Window crashes, also known as bird strikes, kill millions of birds with *every* migration. You might not think it happens to you, but it does. And we can stop it.

I actually did, detailed in a later blog post – Fritted, decorated windows preventing bird crashes: Weird no more

When I was in Toronto this week, I saw a newly constructed glass building in the new West Don Lands area that used bird-friendly glass, with dots impregnated into the glass every 8-10 cm (ideally, though, it should be every 5 cm).  Birds need to see that the reflective glass is not “air to fly through,” so interruptions or obstructions in the reflected light are necessary.

The Corktown Common park was a joy to visit. It has a constructed wetland that they seeded well with native species. It has reeds, duckweed, and native water fleur-de-lys, making it a wonderful habitat for birds. I only wish it were larger, but that it is so accessible to wandering humans means they have a chance to see nature they won’t otherwise see. It whets the appetite for the real thing.

On the walk to the park, we also saw a lone swan nesting, or resting, by the viaduct.

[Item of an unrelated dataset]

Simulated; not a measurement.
{"formula": "SrMn2As2", "space_group": "P-3m1", "property": "relaxed structure and ground state", "method": {"name": "r²SCAN0", "program": "dft", "in_general": "The crystal is relaxed with density functional theory in a plane-wave PAW code, using r²SCAN0, a hybrid of r²SCAN with a quarter of exact exchange, with spin. DFT starts from a learned potential's guess (PET-MAD or PET-OMat) where that lies near the starting structure, and from the starting structure too where the guess goes far. A few collinear magnetic orders are tried wherever a moment survives, and the relaxation keeps the starting symmetry unless such an order lowers it. All this is at 0 K, for perfectly ordered crystals, without zero-point energy, spin–orbit coupling, a Hubbard U or long-range dispersion forces. Here r²SCAN relaxes each crystal first and searches its magnetic orders. r²SCAN0 then relaxes it again on a coarser k-mesh, and its energy is corrected to the usual mesh by the change that r²SCAN shows between the two. In HSE06, where we tested it, that leaves an error of about 2 meV per atom in an insulator, and up to 20 in a metal. Where both functionals give a crystal no moments and a gap of over 0.15 eV, and r²SCAN shows that the coarser mesh displaces its structure, that is corrected in the same way."}, "structure": {"cell": {"a": 4.352, "c": 7.326}, "sites": [["Sr", "1a", 0, 0, 0], ["Mn", "2d", "1/3", "2/3", 0.378], ["As", "2d", "1/3", "2/3", 0.734]], "relaxed_in": "r²SCAN0", "starting_structure": "a calculated one from the Materials Project", "before_relaxation": {"space_group": "P-3m1", "cell": {"a": 4.076, "c": 7.351}, "sites": [["Sr", "1a", 0, 0, 0], ["Mn", "2d", "1/3", "2/3", 0.3877], ["As", "2d", "1/3", "2/3", 0.718]]}}, "values": {"volume_Å3_per_atom": 24.03, "density_g_per_cm3": 4.8, "formation_energy_eV_per_atom": -1.09, "band_gap_eV": 2.06, "least_direct_gap_eV": 2.73, "magnetic_order": "antiferromagnetic", "net_spin_moment_μB_per_formula_unit": 0.0, "largest_atomic_spin_moment_μB": 4.43}, "notes_on_the_results": {"notes": ["Relaxed SrMn₂As₂: space group P-3m1, 5 atoms in the primitive cell, 24.03 Å³ per atom, 4.80 g/cm³", "Neighbours: Sr has 6 As at 3.18 Å [SrAs₆ octahedron, angles 86 to 94°]. Mn has 4 As (1 at 2.61 and 3 at 2.64 Å) and 3 Mn at 3.08 Å [MnAs₄ tetrahedron]. As has 4 Mn (1 at 2.61 and 3 at 2.64 Å) and 3 Sr at 3.18 Å. The shortest Sr–Mn distance is 3.74 Å.", "Formation energy: −1.090 eV per atom, from fcc Sr (space group Fm-3m, ferromagnetic in the lowest state that our search found in r²SCAN0, unlike the real metal), antiferromagnetic δ-Mn (space group Im-3m, not its usual form) and grey As (space group R-3m).", "Magnetism: antiferromagnetic, with no net moment. Spins are opposed in all of the Mn–Mn pairs at 3.08 Å and in none at 4.35 Å. The spins form alternating (001) layers, 1.8 to 5.5 Å apart. The moments within atomic spheres, whose radii are about 0.4 of each atom's shortest bond and so grow with it, are Mn ±4.43 μB. r²SCAN searched the magnetic orders from ten collinear starts, and its best with opposed spins was then relaxed in r²SCAN0, as were parallel spins. In r²SCAN0 it lies 161 meV per Mn below them. In r²SCAN itself, the best order with opposed spins lies 305 meV per Mn below parallel spins. The parallel state has little or no gap there.", "r²SCAN had relaxed the crystal to 23.22 Å³ per atom.", "Band gap (r²SCAN0): 2.06 eV, indirect, from Γ to M. The least direct gap is 2.73 eV, at Γ. On this structure r²SCAN's gap is 0.55 eV, and its least direct gap is 1.43 eV."]}, "run_times": {"this_calculation": ["The learned potential PET-OMat, first guess at the structure, which DFT may not use (5 atoms): 8 s on 4 vCPUs (Intel Xeon).", "r²SCAN single point, 14 runs (spin-polarised): from 4 s (5 atoms, 75 k-points) to 12 s (5 atoms, 847 k-points) on 4 vCPUs (AMD EPYC), summing to 1.9 min.", "r²SCAN single point, 6 runs (spin-polarised, light settings): from 5 s (10 atoms, 160 k-points) to 13 s (10 atoms, 256 k-points) on 16 vCPUs, summing to 59 s.", "r²SCAN relaxation, 2 runs (5 atoms, spin-polarised): 5 s (375 k-points, 4 steps) and 6 s (405 k-points, 6 steps) on 16 vCPUs (AMD EPYC).", "r²SCAN relaxation (5 atoms, 196 k-points, spin-polarised, 6 steps): 12 s on 4 vCPUs (AMD EPYC).", "r²SCAN0 single point, 3 runs (5 atoms, 75 k-points, spin-polarised): 12 to 30 s each on 16 vCPUs, summing to 59 s.", "r²SCAN0 single point, 2 runs (5 atoms, 75 k-points, spin-polarised): 28 to 33 s each on 16 vCPUs (AMD EPYC).", "r²SCAN0 relaxation, 2 runs (5 atoms, 75 k-points, spin-polarised, 5 steps): 37 to 38 s each on 16 vCPUs (AMD EPYC).", "r²SCAN single point with band energies, 3 runs (5 atoms, 375 k-points, spin-polarised): from 10 s (bands at 11 k-points) to 22 s (bands at 139 k-points) on 4 vCPUs (AMD EPYC), summing to 43 s.", "r²SCAN0 single point with band energies (5 atoms, 75 k-points, bands at 1 k-point, spin-polarised): 19 s on 16 vCPUs (AMD EPYC).", "Together these used 88 vCPU-minutes."]}}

It was strange to see that in a “no-man’s-land” off the eastern part of downtown, but as always, it was welcome. I also saw a red-wing blackbird feeding his nestlings. Or, more like, I saw him arrive with food, heard the cacophony of chirps, and then saw him fly off to get more.

Toronto is in the middle of a flyway. Though we need to carry out bird-friendly design (and leaving some places alone to be wild) everywhere, Toronto recognizes its problem, and the bylaws require bird crash prevention – new buildings need to have bird-friendly glass.